Financial Indicators
  • ROE (consolidated basis, based on shareholders' equity (average of beginning and ending balances))
  • OHR (consolidated basis)
  • Common Equity Tier 1 capital ratio (consolidated basis, Basel III finalized, fully implemented basis (excluding valuation difference on available-for-sale securities))
Ratings by ESG rating agencies
Assessment Index
FTSE Overall ESG Score, MSCI ESG Ratings
Non-financial items in the medium-term management plan

(Medium-term Management Plan for FY2022 to FY2024)

Non-Executive Directors/Outside Directors
A. Compensation composition
  • In view of the role in supervising execution of business, their compensation is not linked to performance, but is only basic (fixed) compensation.
B. Compensation details
  • Basic compensation is paid monthly based on role and responsibilities.
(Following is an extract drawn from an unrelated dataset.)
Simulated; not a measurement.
{"material": "amorphous Hf₅₉Zr₂₄Al₁₇ oxide", "family": "amorphous high-κ oxides", "design": {"base": "Hf", "second": "Al", "second_percent": 17, "third": "Zr", "third_percent": 24, "fourth": null, "fourth_percent": 0, "nitrogen": 0}, "nominal_atomic_percent": {"Al": 5.83, "Hf": 20.24, "O": 65.69, "Zr": 8.23}, "method": "One cell of this glass, which learned potentials quenched from the melt and DFT then relaxed. One cell's values scatter about the glass's. Springs kept the hot anions from pairing. So fast a quench leaves more disorder than a real glass has, and the composition may really crystallise or unmix. VASP then calculated the cells in r²SCAN+rVV10 at one k-point, without spin. A cell counts as relaxed if no force is over 0.15 eV/Å. A learned potential proposes how the ions follow a strain or a field, and directions in which it slides are pinned. That can leave one cell's modulus a fifth too high. The moduli are Voigt's averages, an upper bound. Neighbours are counted within 1.32 times the cation's usual distance to its three nearest anions, and their means are over the cations. The mean bond length averages each kind of bond's median. The formation energy is from the elements' crystals and molecules, whose runs had their own cutoff and k-meshes, with no correction. The electrons' responses are plain r²SCAN's. The spectrum is of independent electrons on a finer mesh, with the empty bands raised by HSE06's shift. Tauc's line is fitted where α is 30,000 to 200,000 per cm, and no gap is given where it ends well below the cells' lowest transitions. The index is at 633 nm, from ε∞ in a finite field, with that spectrum's dispersion.", "check_against_measurements": {"summary": "Against measurements on dense films and bulk glasses of oxides and oxynitrides, this method's mean error, and its root-mean-square error in a change, were: density 1% low and 5% (45 cases); Young's modulus 18% low and 21% (29 cases); index 1% high and 3% (34 cases); dielectric constant κ 3% low and 37% (76 cases); Tauc gap 13% low and 23% (31 cases, and 1 with no value). Over amorphous materials of all sorts, they were 1% high and 2% for 50 bond lengths, and 1% high and 13% for 53 coordination numbers. No formation energy or thermal conductivity was compared.", "properties": {"density": {"bar": "met", "least_change_taken_as_resolved": "12%"}, "Young's modulus": {"bar": "missed, with an error in a change of 21% (23% among films), against a bar of 11% and 64% for predicting no change", "least_change_taken_as_resolved": "26%"}, "refractive index": {"bar": "missed, with an error in a change of 4.1% among films, against a bar of 3.5% and 19% for predicting no change", "least_change_taken_as_resolved": "7%"}, "dielectric constant κ": {"bar": "missed, with an error in a change of 37% (45% among films), against a bar of 15% and 90% for predicting no change", "least_change_taken_as_resolved": "57%"}, "Tauc gap": {"bar": "missed, with an error in a change of 23%, against a bar of 9% and 39% for predicting no change", "least_change_taken_as_resolved": "26%"}, "mean bond length": {"bar": "missed, with an error in a change of 2.7% among films, against a bar of 2% and 22% for predicting no change", "least_change_taken_as_resolved": "4%"}, "mean coordination number": {"bar": "missed, with an error in a change of 13% (15% among films), against a bar of 10% and 69% for predicting no change", "least_change_taken_as_resolved": "17%"}}}, "atoms_in_the_cell": {"Al": 4, "Hf": 20, "O": 64, "Zr": 9}, "density_g_per_cm3": 7.817, "youngs_modulus_gpa": 177.362, "mean_coordination": 6.424, "mean_bond_length_angstrom": 2.103, "formation_energy_ev_per_atom": -3.657, "bulk_modulus_gpa": 146.899, "shear_modulus_gpa": 68.281, "failures": [], "structure_from_the_learned_potential": {"cubic_cell_side_angstrom": 10.565, "positions_angstrom": {"Al": [[8.879, 3.62, 9.577], [4.09, 10.171, 8.356], [9.538, 8.117, 6.184], [7.854, 7.419, 4.207]], "Hf": [[9.967, 9.202, 8.924], [6.998, 10.232, 6.359], [7.765, 6.616, 9.142], [8.794, 5.546, 1.688], [0.354, 3.074, 1.903], [4.13, 9.467, 4.762], [6.66, 1.663, 8.697], [5.432, 8.748, 0.794], [1.475, 6.901, 3.856], [3.645, 4.392, 8.766], [8.601, 0.544, 1.103], [10.289, 8.236, 1.46], [5.958, 3.721, 0.582], [1.698, 10.459, 6.909], [3.432, 2.637, 2.661], [1.568, 3.628, 6.066], [3.165, 5.67, 1.224], [5.897, 4.583, 3.83], [5.248, 6.601, 6.162], [8.446, 4.831, 6.535]], "O": [[7.089, 4.582, 2.141], [5.003, 2.023, 1.365], [7.548, 3.921, 4.921], [5.153, 9.179, 2.867], [5.827, 10.401, 8.238], [8.093, 3.058, 7.961], [5.832, 0.228, 4.805], [3.583, 0.566, 3.321], [10.233, 1.642, 0.617], [1.422, 8.68, 2.684], [4.939, 4.604, 5.555], [4.566, 4.373, 2.232], [10.356, 9.621, 6.832], [2.206, 3.568, 9.986], [0.151, 1.803, 3.539], [6.625, 10.419, 1.051], [3.836, 7.547, 0.878], [10.06, 4.34, 0.408], [9.382, 6.84, 0.006], [7.771, 1.424, 2.824], [1.769, 5.421, 5.252], [0.727, 7.48, 8.567], [2.826, 8.819, 7.922], [7.726, 2.258, 10.449], [6.506, 7.595, 10.231], [2.748, 2.816, 4.587], [9.958, 3.514, 5.961], [10.438, 2.84, 8.9], [4.715, 5.082, 10.437], [3.291, 3.145, 7.141], [0.979, 1.652, 6.433], [6.192, 1.831, 6.749], [8.869, 6.481, 5.444], [8.21, 7.406, 2.474], [0.893, 9.25, 10.53], [2.016, 4.102, 2.123], [0.652, 7.638, 5.666], [6.837, 5.926, 7.392], [5.294, 2.56, 3.869], [1.964, 9.98, 4.918], [9.488, 4.004, 2.921], [7.604, 4.833, 10.253], [5.624, 8.647, 6.145], [8.181, 8.876, 5.207], [8.538, 1.066, 5.653], [3.789, 0.26, 6.424], [2.653, 6.071, 9.605], [5.257, 2.99, 9.23], [0.343, 0.418, 8.649], [3.13, 6.418, 3.024], [6.318, 6.539, 4.349], [8.281, 0.3, 8.141], [8.68, 7.981, 7.866], [1.266, 6.786, 0.701], [1.982, 1.539, 1.54], [4.115, 9.555, 10.069], [9.922, 10.079, 2.367], [8.923, 9.427, 0.057], [10.443, 6.478, 2.736], [2.781, 0.794, 8.693], [1.483, 4.965, 7.727], [3.423, 7.604, 5.394], [3.951, 6.056, 7.543], [9.351, 5.26, 8.397]], "Zr": [[1.336, 0.083, 3.109], [9.66, 1.635, 7.358], [4.528, 2.224, 5.773], [2.059, 6.834, 6.931], [2.489, 8.147, 10.0], [8.846, 2.446, 4.248], [1.413, 1.693, 9.892], [0.576, 5.593, 9.587], [5.778, 0.668, 2.76]]}}, "structure_relaxed_by_dft": {"cubic_cell_side_angstrom": 10.547, "positions_angstrom": {"Al": [[8.867, 3.616, 9.549], [4.084, 10.16, 8.333], [9.515, 8.109, 6.173], [7.832, 7.416, 4.196]], "Hf": [[9.938, 9.198, 8.909], [6.987, 10.225, 6.353], [7.75, 6.601, 9.123], [8.775, 5.538, 1.681], [0.349, 3.075, 1.885], [4.133, 9.453, 4.749], [6.652, 1.656, 8.693], [5.418, 8.733, 0.797], [1.483, 6.901, 3.859], [3.638, 4.388, 8.756], [8.583, 0.542, 1.105], [10.263, 8.217, 1.462], [5.948, 3.717, 0.576], [1.697, 10.424, 6.887], [3.426, 2.635, 2.657], [1.568, 3.619, 6.064], [3.151, 5.657, 1.218], [5.874, 4.58, 3.808], [5.233, 6.587, 6.145], [8.417, 4.814, 6.52]], "O": [[7.08, 4.56, 2.138], [4.997, 2.018, 1.357], [7.524, 3.909, 4.914], [5.159, 9.161, 2.866], [5.82, 10.377, 8.226], [8.076, 3.05, 7.948], [5.815, 0.233, 4.801], [3.581, 0.564, 3.307], [10.21, 1.634, 0.615], [1.42, 8.657, 2.676], [4.93, 4.587, 5.546], [4.556, 4.361, 2.211], [10.316, 9.629, 6.815], [2.199, 3.576, 9.993], [0.161, 1.807, 3.529], [6.611, 10.405, 1.034], [3.828, 7.532, 0.885], [10.029, 4.329, 0.404], [9.369, 6.831, 0.003], [7.768, 1.412, 2.823], [1.755, 5.411, 5.247], [0.719, 7.475, 8.554], [2.817, 8.806, 7.91], [7.716, 2.265, 10.44], [6.501, 7.566, 10.237], [2.751, 2.81, 4.582], [9.939, 3.504, 5.946], [10.425, 2.829, 8.885], [4.705, 5.083, 10.414], [3.294, 3.145, 7.134], [0.991, 1.647, 6.424], [6.19, 1.819, 6.744], [8.843, 6.474, 5.435], [8.193, 7.397, 2.461], [0.886, 9.237, 10.523], [2.008, 4.096, 2.132], [0.645, 7.634, 5.669], [6.817, 5.912, 7.378], [5.289, 2.558, 3.851], [1.969, 9.954, 4.903], [9.468, 3.999, 2.912], [7.588, 4.825, 10.229], [5.617, 8.627, 6.131], [8.169, 8.871, 5.185], [8.517, 1.065, 5.646], [3.789, 0.252, 6.423], [2.654, 6.076, 9.574], [5.247, 2.99, 9.214], [0.36, 0.407, 8.632], [3.136, 6.387, 3.032], [6.302, 6.529, 4.33], [8.271, 0.297, 8.148], [8.665, 7.963, 7.844], [1.266, 6.756, 0.699], [1.979, 1.538, 1.527], [4.11, 9.538, 10.046], [9.906, 10.06, 2.364], [8.899, 9.411, 0.058], [10.427, 6.469, 2.734], [2.789, 0.809, 8.676], [1.482, 4.945, 7.721], [3.406, 7.592, 5.38], [3.939, 6.034, 7.52], [9.328, 5.241, 8.383]], "Zr": [[1.337, 0.082, 3.098], [9.655, 1.619, 7.339], [4.53, 2.233, 5.767], [2.051, 6.819, 6.93], [2.484, 8.138, 9.988], [8.84, 2.448, 4.245], [1.426, 1.681, 9.88], [0.57, 5.582, 9.568], [5.774, 0.671, 2.755]]}}, "run_times": ["melt and quench on the learned potential PET-MAD-S 1.6 (with VASP's single points, to correct its pressure), 6 runs (97 to 99 atoms): 3,687 to 8,192 s each on 4 vCPUs (AMD EPYC, Intel Xeon).", "r²SCAN+rVV10 relaxation in VASP, 6 runs (97 to 99 atoms): 300 to 672 s each on 16 vCPUs (AMD EPYC, Intel Xeon).", "r²SCAN response to a field in VASP, 4 runs (99 atoms): 1,067 to 2,397 s each on 16 vCPUs (AMD EPYC, Intel Xeon).", "r²SCAN+rVV10 force constants in VASP, 4 runs (99 atoms): 505 to 937 s each on 16 vCPUs (AMD EPYC, Intel Xeon).", "r²SCAN+rVV10 elastic constants in VASP, 6 runs (97 to 99 atoms): 1,021 to 1,464 s each on 16 vCPUs (AMD EPYC, Intel Xeon).", "HSE06 levels in VASP, 4 runs (99 atoms): 231 to 300 s each on 16 vCPUs (AMD EPYC).", "r²SCAN optical spectrum in VASP, 4 runs (99 atoms): 561 to 799 s each on 16 vCPUs (AMD EPYC, Intel Xeon)."]}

2. Audit & Supervisory Board Member

The details of compensation etc. for Audit & Supervisory Board members are determined through discussions with them.

A. Compensation composition
  • To ensure neutrality and independence of Audit & Supervisory Board members, compensation is not linked to performance, but is only basic (fixed) compensation.
B. Compensation details
  • Basic compensation is paid monthly based on role and responsibilities.